Billy Goldenberg

A cherished member of the film, TV and theater music community, Billy Goldenberg, has passed. His longtime friend and colleague, Richard Bronskill, has offered a personal tribute.

Rest in peace Billy.

Ashley Irwin
SCL President

By happy accident, I met Billy in the late 1980s, not long after I had arrived in LA. He had two upcoming projects on top of each other and was going to need an orchestrator. I arrived at his house in Toluca Lake for our first meeting where he was preparing lunch. He wanted to hear my demo reel and we got talking intently, as musicians tend to do. Suddenly there was smoke in the kitchen, fire on the stove (luckily he had cats so we used cat litter to douse the flames), and the smoke alarm went off. He couldn’t turn it off and it would take 20 minutes or so for the security company to get there to disable it. Bad enough, but Billy had perfect pitch and the alarm was just a few cents short of Bb; fingernails scraping across a chalkboard! Well, that did not go well I thought; a bad omen? Not the lasting positive impression I had hoped to leave him with!

Fortunately, he hired me to orchestrate that TV movie, the first of at least 10 projects that I would eventually orchestrate for him. Billy expected excellence, and it was rare that he would acknowledge a job well done. But occasionally he would turn on the podium, eyes smiling, big and bright, nodding his head in my direction – praise enough indeed.

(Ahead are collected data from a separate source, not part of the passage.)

Relaxed structures: SrHfPt

In SrHfPt, one Hf atom in 8 was replaced by Sc or Zr. All runs used one cell of 24 atoms, in which the atoms and the lattice relaxed.

SrHfPt (P4/nmm), relaxed in PBEsol:
{"group": "P4/nmm", "origin": 2, "cell": {"a": 4.661, "c": 7.285}, "sites": [["Hf", "2a", 0.25, 0.75, 0], ["Pt", "2c", 0.25, 0.25, 0.823], ["Sr", "2c", 0.25, 0.25, 0.3647]]}

SrHfPt (P4/nmm), relaxed in HSE06:
{"group": "P4/nmm", "origin": 2, "cell": {"a": 4.686, "c": 7.519}, "sites": [["Hf", "2a", 0.25, 0.75, 0], ["Pt", "2c", 0.25, 0.25, 0.8259], ["Sr", "2c", 0.25, 0.25, 0.3638]]}

SrHfPt (P4/nmm), relaxed in HSEsol:
{"group": "P4/nmm", "origin": 2, "cell": {"a": 4.651, "c": 7.395}, "sites": [["Hf", "2a", 0.25, 0.75, 0], ["Pt", "2c", 0.25, 0.25, 0.8249], ["Sr", "2c", 0.25, 0.25, 0.3646]]}

Sc substituting for Hf in SrHfPt (P4/nmm), 1 in 8, relaxed in r2SCAN:
{"group": "I-4m2", "cell": {"a": 9.362, "c": 14.857}, "sites": [["Hf", "2b", 0, 0, 0.5], ["Hf", "4f", 0, 0.5, 0.5019], ["Hf", "8g", 0.2497, 0.2497, 0], ["Pt", "8i", 0, 0.2493, 0.588], ["Pt", "8i", 0, 0.2545, 0.0885], ["Sc", "2a", 0, 0, 0], ["Sr", "8i", 0, 0.2479, 0.8171], ["Sr", "8i", 0, 0.2517, 0.3189]]}

Sc substituting for Hf in SrHfPt (P4/nmm), 1 in 8, relaxed in PBEsol:
{"group": "I-4m2", "cell": {"a": 9.297, "c": 14.628}, "sites": [["Hf", "2b", 0, 0, 0.5], ["Hf", "4f", 0, 0.5, 0.5016], ["Hf", "8g", 0.2496, 0.2496, 0], ["Pt", "8i", 0, 0.2494, 0.5891], ["Pt", "8i", 0, 0.2539, 0.0897], ["Sc", "2a", 0, 0, 0], ["Sr", "8i", 0, 0.2479, 0.8173], ["Sr", "8i", 0, 0.2516, 0.3189]]}

Sc substituting for Hf in SrHfPt (P4/nmm), 1 in 8, relaxed in HSE06:
{"group": "I-4m2", "cell": {"a": 9.343, "c": 15.149}, "sites": [["Hf", "2b", 0, 0, 0.5], ["Hf", "4f", 0, 0.5, 0.5022], ["Hf", "8g", 0.2499, 0.2499, 0], ["Pt", "8i", 0, 0.2491, 0.5876], ["Pt", "8i", 0, 0.2545, 0.0878], ["Sc", "2a", 0, 0, 0], ["Sr", "8i", 0, 0.248, 0.8179], ["Sr", "8i", 0, 0.2518, 0.3198]]}

Zr substituting for Hf in SrHfPt (P4/nmm), 1 in 8, relaxed in r2SCAN:
{"group": "I-4m2", "cell": {"a": 9.401, "c": 14.768}, "sites": [["Hf", "2b", 0, 0, 0.5], ["Hf", "4f", 0, 0.5, 0.5004], ["Hf", "8g", 0.2493, 0.2493, 0.5], ["Pt", "8i", 0, 0.2497, 0.5876], ["Pt", "8i", 0, 0.252, 0.0874], ["Sr", "8i", 0, 0.2501, 0.8173], ["Sr", "8i", 0, 0.2506, 0.3173], ["Zr", "2a", 0, 0, 0]]}

Zr substituting for Hf in SrHfPt (P4/nmm), 1 in 8, relaxed in PBEsol:
{"group": "I-4m2", "cell": {"a": 9.335, "c": 14.554}, "sites": [["Hf", "2b", 0, 0, 0.5], ["Hf", "4f", 0, 0.5, 0.5005], ["Hf", "8g", 0.2493, 0.2493, 0.5], ["Pt", "8i", 0, 0.2497, 0.5887], ["Pt", "8i", 0, 0.2517, 0.0883], ["Sr", "8i", 0, 0.2501, 0.8175], ["Sr", "8i", 0, 0.2505, 0.3174], ["Zr", "2a", 0, 0, 0]]}

Zr substituting for Hf in SrHfPt (P4/nmm), 1 in 8, relaxed in HSE06:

We recorded the score to a miniseries at Windmill Lane Studios, Dublin where U2 had started their career. Word got around that he’d been Elvis’s comeback music director so they dropped in for a wee visit that lasted hours. I was orchestrating a last minute cue in the studio while Billy regaled them with Elvis stories in the control room. He thought Elvis was highly underrated!

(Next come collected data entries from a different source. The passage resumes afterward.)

Relaxed structures: GaAl5N3P3

In GaAl5N3P3, every P atom was replaced by As or Sb. Each began in the structure of GaAl5N3P3, and the atoms and the lattice relaxed within its symmetry.

GaAl5N3As3 (P3m1), relaxed in r2SCAN (VASP):
{"group": "P3m1", "cell": {"a": 3.554, "c": 17.473}, "sites": [["Al", "1a", 0, 0, 0.5076], ["Al", "1a", 0, 0, 0.8403], ["Al", "1c", "2/3", "1/3", 0.3748], ["Al", "1c", "2/3", "1/3", 0.6376], ["Al", "1c", "2/3", "1/3", 0.9734], ["As", "1a", 0, 0, 0.3132], ["As", "1c", "2/3", "1/3", 0.1143], ["As", "1c", "2/3", "1/3", 0.7781], ["Ga", "1a", 0, 0, 0.1753], ["N", "1a", 0, 0, 0.6139], ["N", "1a", 0, 0, 0.9486], ["N", "1c", "2/3", "1/3", 0.483]]}

GaAl5N3As3 (P3m1), held on the lattice of GaAl5N3P3, relaxed in r2SCAN (VASP):
{"group": "P3m1", "cell": {"a": 3.476, "c": 17.115}, "sites": [["Al", "1a", 0, 0, 0.5075], ["Al", "1a", 0, 0, 0.8404], ["Al", "1c", "2/3", "1/3", 0.3758], ["Al", "1c", "2/3", "1/3", 0.6366], ["Al", "1c", "2/3", "1/3", 0.9725], ["As", "1a", 0, 0, 0.3127], ["As", "1c", "2/3", "1/3", 0.1128], ["As", "1c", "2/3", "1/3", 0.7769], ["Ga", "1a", 0, 0, 0.1755], ["N", "1a", 0, 0, 0.6149], ["N", "1a", 0, 0, 0.9496], ["N", "1c", "2/3", "1/3", 0.4848]]}

Relaxed point defects in Ca4Bi2O (I4/mmm)

Each is one defect in a periodic cell, named by the atoms that it adds and removes. Nearby atoms may have rearranged, and its site needn't be the most stable one. Unless it was free, the lattice is the bulk crystal's, which may come from another functional.

One interstitial Sb atom (Bi14Ca28O7Sb, charge -1), loosely relaxed in r2SCAN+rVV10:
50
Lattice="9.4293 -4.7146 0 2.3573 7.072 -8.2161 2.3573 7.072 8.2161" pbc="T T T"
Bi 4.589 4.733 -5.922
Bi 9.412 4.819 -5.901
Bi 9.402 1.406 -5.661
Ca 7.047 7.014 -5.52
Ca 6.709 2.555 -5.286
Ca 2.664 7.314 -5.314
Ca 9.444 -0.08 -2.914
Ca 9.404 4.681 -2.659
Ca 4.718 4.668 -2.601
Ca 4.773 9.45 -2.632
Bi 2.377 6.931 -2.276
Bi 7.074 6.993 -2.323
Bi 11.797 7.014 -2.301
Bi 2.403 2.32 -2.241
Bi 7.047 2.284 -2.227
O 9.422 4.609 -0.277
O 4.758 9.346 -0.272
O 9.396 9.412 -0.299
Ca 11.797 4.508 -0.167
Ca 11.787 9.531 -0.197
Ca 2.319 -0.074 -0.058
O 4.693 -0.057 -0.063
O 4.742 4.67 -0.069
Ca 7.077 9.38 -0.098
Ca 9.445 -2.377 -0.035
Ca 7.073 -0.06 0.002
Ca 4.721 2.305 0.007
Ca 9.42 2.273 -0.038
Ca 2.362 4.67 0.002
Ca 7.118 4.681 -0.048
Ca 4.747 7.016 -0.027
Ca 9.403 11.734 -0.024
O 9.433 -0.052 0.156
Ca 9.645 7.017 0.211
Ca 4.501 11.738 0.22
Bi 6.989 2.268 2.297
Bi 2.451 2.368 2.294
Bi 2.377 6.892 2.305
Bi 7.181 6.968 2.294
Sb 11.798 5.659 2.509
Ca 9.438 -0.043 2.641
Ca 4.744 4.676 2.697
Ca 9.176 4.383 2.872
Ca 4.987 9.127 2.891
Ca 2.395 7.002 5.548
Ca 7.019 2.244 5.568
Ca 7.075 7.017 5.604
Bi 4.726 4.689 5.888
Bi 9.429 4.75 5.93
O 2.374 7.077 7.925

Billy retired to New York in the 1990s, but we’d lunch and catch up with our lives when he’d come back to LA to visit one of his best friends, Bea Arthur. Being retired, he always said he hated when people asked him what he was working on; “Why can’t they ask what I’m reading or seeing at the theater?” So I’d ask him what he was reading recently or what he’d recommend on Broadway, and he’d tell me what he was working on.

For a production in California earlier this year, Billy wrote 5 new songs and revised the overture to his Broadway musical, Ballroom, all of which I had the great pleasure of arranging and orchestrating. He could still nail what a character was all about in a song. He was a dramatist, a man of the theater.

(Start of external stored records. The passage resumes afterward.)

Relaxed structures: Rb2AgCuBr4Cl2

In Rb2AgCuBr4Cl2, one Cl atom in 8 was replaced by O, S or Te. All runs used one cell of 40 atoms, in which the atoms and the lattice relaxed.

Rb2AgCuBr4Cl2 (I4/mmm), relaxed in PBEsol:
{"group": "I4/mmm", "cell": {"a": 7.337, "c": 10.146}, "sites": [["Ag", "2a", 0, 0, 0], ["Br", "8h", 0.232, 0.232, 0.5], ["Cl", "4e", 0, 0, 0.2357], ["Cu", "2b", 0, 0, 0.5], ["Rb", "4d", 0, 0.5, 0.25]]}

O substituting for Cl in Rb2AgCuBr4Cl2 (I4/mmm), 1 in 8, spin-polarized, relaxed in PBEsol:
{"group": "I4mm", "cell": {"a": 10.364, "c": 20.108}, "sites": [["Ag", "2a", 0, 0, 0.0188], ["Ag", "2a", 0, 0, 0.4995], ["Ag", "4b", 0, 0.5, 0.2494], ["Br", "8d", 0, 0.2294, 0.7544], ["Br", "8d", 0, 0.2358, 0.2419], ["Br", "8d", 0, 0.2667, 0.0029], ["Br", "8d", 0, 0.2693, 0.5001], ["Cl", "2a", 0, 0, 0.3819], ["Cl", "2a", 0, 0, 0.6183], ["Cl", "2a", 0, 0, 0.8999], ["Cl", "4b", 0, 0.5, 0.1311], ["Cl", "4b", 0, 0.5, 0.3678], ["Cu", "2a", 0, 0, 0.2085], ["Cu", "2a", 0, 0, 0.7513], ["Cu", "4b", 0, 0.5, 0.0045], ["O", "2a", 0, 0, 0.118], ["Rb", "8c", 0.2443, 0.2443, 0.625], ["Rb", "8c", 0.2461, 0.2461, 0.3752]]}

S substituting for Cl in Rb2AgCuBr4Cl2 (I4/mmm), 1 in 8, spin-polarized, relaxed in PBEsol:
{"group": "I4mm", "cell": {"a": 10.445, "c": 19.777}, "sites": [["Ag", "2a", 0, 0, 0.0111], ["Ag", "2a", 0, 0, 0.4931], ["Ag", "4b", 0, 0.5, 0.2501], ["Br", "8d", 0, 0.2302, 0.7518], ["Br", "8d", 0, 0.2418, 0.2429], ["Br", "8d", 0, 0.2639, 0.0056], ["Br", "8d", 0, 0.2666, 0.4973], ["Cl", "2a", 0, 0, 0.3691], ["Cl", "2a", 0, 0, 0.6159], ["Cl", "2a", 0, 0, 0.8878], ["Cl", "4b", 0, 0.5, 0.1287], ["Cl", "4b", 0, 0.5, 0.3717], ["Cu", "2a", 0, 0, 0.2471], ["Cu", "2a", 0, 0, 0.7523], ["Cu", "4b", 0, 0.5, 0.0006], ["Rb", "8c", 0.239, 0.239, 0.6237], ["Rb", "8c", 0.246, 0.246, 0.8762], ["S", "2a", 0, 0, 0.1311]]}

Te substituting for Cl in Rb2AgCuBr4Cl2 (I4/mmm), 1 in 8, spin-polarized, relaxed in PBEsol:
{"group": "I4mm", "cell": {"a": 10.414, "c": 21.928}, "sites": [["Ag", "2a", 0, 0, 0.4962], ["Ag", "2a", 0, 0, 0.9689], ["Ag", "4b", 0, 0.5, 0.2499], ["Br", "8d", 0, 0.2279, 0.237], ["Br", "8d", 0, 0.2312, 0.7467], ["Br", "8d", 0, 0.248, 0.0396], ["Br", "8d", 0, 0.2863, 0.4995], ["Cl", "2a", 0, 0, 0.3847], ["Cl", "2a", 0, 0, 0.6087], ["Cl", "2a", 0, 0, 0.8646], ["Cl", "4b", 0, 0.5, 0.14], ["Cl", "4b", 0, 0.5, 0.3585], ["Cu", "2a", 0, 0, 0.2431], ["Cu", "2a", 0, 0, 0.7471], ["Cu", "4b", 0, 0.5, 0.0312], ["Rb", "8c", 0.2177, 0.2177, 0.6281], ["Rb", "8c", 0.2341, 0.2341, 0.3594], ["Te", "2a", 0, 0, 0.0861]]}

At his 84th birthday party in February in LA, we laughed about the smoke alarm so many years ago; he said his perfect pitch was sagging and he would probably be totally in tune with it now. After a long chat in the corner away from the others, we hugged, I told him I loved him, he loved me too. That was the last time I saw him.

He was a gentleman; good-natured, generous and gracious. I will miss him.